The oppositions and the affinities that Castellon sees in the works of the artists in this exhibition are subtle and complex. Castellon said he relates the idea of the confrontation of two bullfighters to his original concept for the exhibition: in the corrida, mano a mano is “a traditional ritual where artistry, courage and mysticism come together and the two protagonists fight a duel, not to prove their superiority over one another, but to emphasize the human capacity to transcend the tragedy of life. In art, the artist enacts a similar struggle alone with destiny.” This idea is carried from analogy to metaphor, to “show the confrontation of two opposite directions in contemporary art- abstraction and figuration…”

It is unfortunate that the Oakland Museum didn’t carry out Castellon’s original intention for the exhibition. It is also unfortunate that the reviews never reflected upon the complex issues Castellon raises. Because this exhibition, whose premise is so much more subtly conceived by a Latino painter-curator coincides with the rash of showings of art by Latino artists. Mano a Mano has been lumped with them. Each exhibition may strive to correct the injustice done to Latino artists by the art world establishment in this country, but by presenting the artists in an ethnically determined grouping, the curators run the risk of generalizing and “ghettoizing.” thus defeating their own purpose.

In the very busy and lucrative machine of today’s art world , simple categories and labels are preferred to complex philosophical agendas. Thus the complex issues of Castellon’s exhibition are lost on the critics and reviewers and the issue of ethnicity becomes the main focus for the journalists who have written about it.

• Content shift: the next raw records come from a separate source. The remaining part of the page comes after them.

DFT results

We ran DFT-PBE on AlNO₄ in P3₂21, #154 (remark: doubtful) and found that its directionally averaged hole effective mass (harmonic mean) is 6.503 m_e.
When CsTlFBr in P4mm, #99 is calculated with PBE+rVV10L (remark: doubtful), the directionally averaged hole effective mass (harmonic mean) is 0.634 m_e.
When Cu2PbO2 in C2/c is calculated with SCAN (remark: doubtful), the directionally averaged hole effective mass (harmonic mean) is 1.721 m_e.
We ran r²SCAN+rVV10 on Ca2TiSnO6 in P4/mmm and found that its directionally averaged hole effective mass (harmonic mean) is 1.171 m_e.
When NbVO5 in Cm (at 16 GPa) is calculated with DFT-PBE, the directionally averaged hole effective mass (harmonic mean) is 1.825 m_e.
We ran DFT-PBEsol on InAlN₂ in P3m1, #156 and found that its directionally averaged hole effective mass (harmonic mean) is 0.401 m_e.
When AlB₅N₆ in Amm2, #38 (pressure: 1.5 GPa) is calculated with DFT (LDA) (remark: doubtful), the directionally averaged hole effective mass (harmonic mean) is 1.130 m_e.
When a sheet of PbSnO2 (+0.8% biaxial strain in its plane) is calculated with GLLB-SC, the directionally averaged hole effective mass (harmonic mean) is 4.435 m_e.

The racial, ethnic, political, cultural, religious, economic, social and aesthetic baggage that the artists in Castellon’s exhibition carry is fraught with contradictions. In Mano a Mano and in the intelligently and sensitively written catalog, much of this cultural baggage is explored. In the catalog each artist is treated individually and comprehensively. The paintings on exhibit are powerful works, proving that the artists are not limited by their ethnicity. Their work is valid and strong, in the global context of contemporary art. Their work should be judged on its aesthetic merits, not within the narrow confines of ethnic category, which shows of this kind inevitably perpetuate, no matter how well intentioned.